Tuesday, 11 May 2010

Response to Madeleine Bunting essay on RSA Website

Just read Madeleine Bunting's essay for the RSA Arts and Ecology website. Here are a few things it provoked and raised for me...

Bunting says that "the crisis [of climate change] is not just one of climate change but of epistemology - of how we know the world and our place in it" and goes on to state that "we all have as much information about climate change as we need". This made me think again about different forms of knowledge, and in particular about embodied knowledge, about knowledge that is felt and carried and learned and understood through the body itself. A general tone running through the essay is that climate-themed art exhibitions are underattended: that they do little to engage people in thinking (or feeling) about climate change if they're not doing it already. Bunting describes her experience at one of the RETHINK exhibitions in Denmark that were linked to the Climate Summit last year, writing about how the pieces that engaged her body and her senses were most affective and effective in terms of getting her to think about the physical world and her/our place in it.

We've talked before about embodiment, and about embodied ways of knowing, and also about our anxiety that an artwork framed in an art context is always already somehow removed from the everyday context in which climate change feeling and thinking most urgently needs to be embedded. The essay has returned me again to these questions, and it feel every more important for us to think about the public context and presentation and physical, sensual, emotional form of this project as fundamental to its creation: not making an artwork and then installing it in a place; rather, making an artwork for a place, with a place, and as such somehow with and for the people that inhabit that place in their everyday lives...
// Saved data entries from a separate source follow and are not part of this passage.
Relaxed structures: Cd3HgS2Te2

In Cd3HgS2Te2, every Hg atom was replaced by Mg or Zn. Each began in the structure of Cd3HgS2Te2, and the atoms and the lattice relaxed within its symmetry.

Cd3HgS2Te2 (R3m), relaxed in PBEsol+D3(BJ) (SIESTA):
{"group": "R3m", "cell": {"a": 4.291, "c": 42.196}, "sites": [["Cd", "3a", 0, 0, 0.2451], ["Cd", "3a", 0, 0, 0.5049], ["Cd", "3a", 0, 0, 0.7453], ["Hg", "3a", 0, 0, 0.0047], ["S", "3a", 0, 0, 0.0639], ["S", "3a", 0, 0, 0.5637], ["Te", "3a", 0, 0, 0.3111], ["Te", "3a", 0, 0, 0.8112]]}

Cd3ZnS2Te2 (R3m), relaxed in PBEsol+D3(BJ) (SIESTA):
{"group": "R3m", "cell": {"a": 4.216, "c": 41.422}, "sites": [["Cd", "3a", 0, 0, 0.2575], ["Cd", "3a", 0, 0, 0.4947], ["Cd", "3a", 0, 0, 0.7514], ["S", "3a", 0, 0, 0.435], ["S", "3a", 0, 0, 0.9407], ["Te", "3a", 0, 0, 0.1906], ["Te", "3a", 0, 0, 0.6843], ["Zn", "3a", 0, 0, 0.9959]]}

I don't know what this means in terms of our manifesto, and our idea that the work will take many forms, appearing in more than one place, in more than one form, at more than one time...

1 comment:

  1. Yes, the article also reinforced for me what we have been discussing all along, that is, the need to make an artwork that engages people in an embodied/sensory way, which is related to the space in which the artwork is set, and how people engage with that space in their everyday lives. Bunting also reminds us of the importance of art in helping us to question our place in the world, and how we come to know that world (epistemology). This has also been a central point of our discussions: in the context of climate change the need to question our assumptions about the nature and effects of climate change and our inability to imagine it as a present reality (linked to western conceptions of nature and time).

    I think the important point here is ‘how’ we engage people and ‘why’. If we take the ‘why’ first, then it could be as simple (and as difficult) as changing the way we think about climate change, from a future and distant threat, to one that is ‘real’ and present. The ‘how’ would be linked to the way we engage people. We have always talked about the importance of the body and embodiment, but Bunting’s article reminded me of another way of talking about embodiment: through senses. Buntings describes her feeling of standing in Kerstin Ergenzinger’s installation, Study for Longing/Seeing [2009] as being one of irritation because it is “an untidy mess of rubber sheeting, metal rods and wires which sprawls across the floor of a big room. The undulating landscape of rubber shifts jerkily. It’s odd, it’s unfinished which makes it a little irritating. Can’t she do better than this? But all of that is part of the point Ergenzinger is making. In her installation, seismographs and sensors pick up movements in the earth under the gallery, under Copenhagen’s streets, as well as the movement of visitors. So the installation is registering two forms of movement, our own – and the earth’s. Because the earth moves under our feet, small imperceptible but continual, and we do not have the sensory capacity to detect it” (Bunting 2010). Her observation ‘we do not have the sensory capacity to detect it’ really resonates with me because it highlights the fact that we can’t always see, feel, or know climate change, nor our embeddedness within our environment. But art may be able to do this by engaging our senses, making us feel (or smell, or hear) something that we wouldn’t usually. So, I think engaging our senses is important because it is an embodied experience.

    I see your point about the claim in our manifesto that the artwork should not be tied to one place but should appear in more than one place at more than one time, as this might detach it from the local, the everyday, the embodied. But I still want us to hold on to that claim, because we might produce something whose essence/experience is transportable, or could be experienced across different locations. Maybe it comes down to the question of the ‘why’ and ‘how’. Specifically, what do we want to do and how will we do it?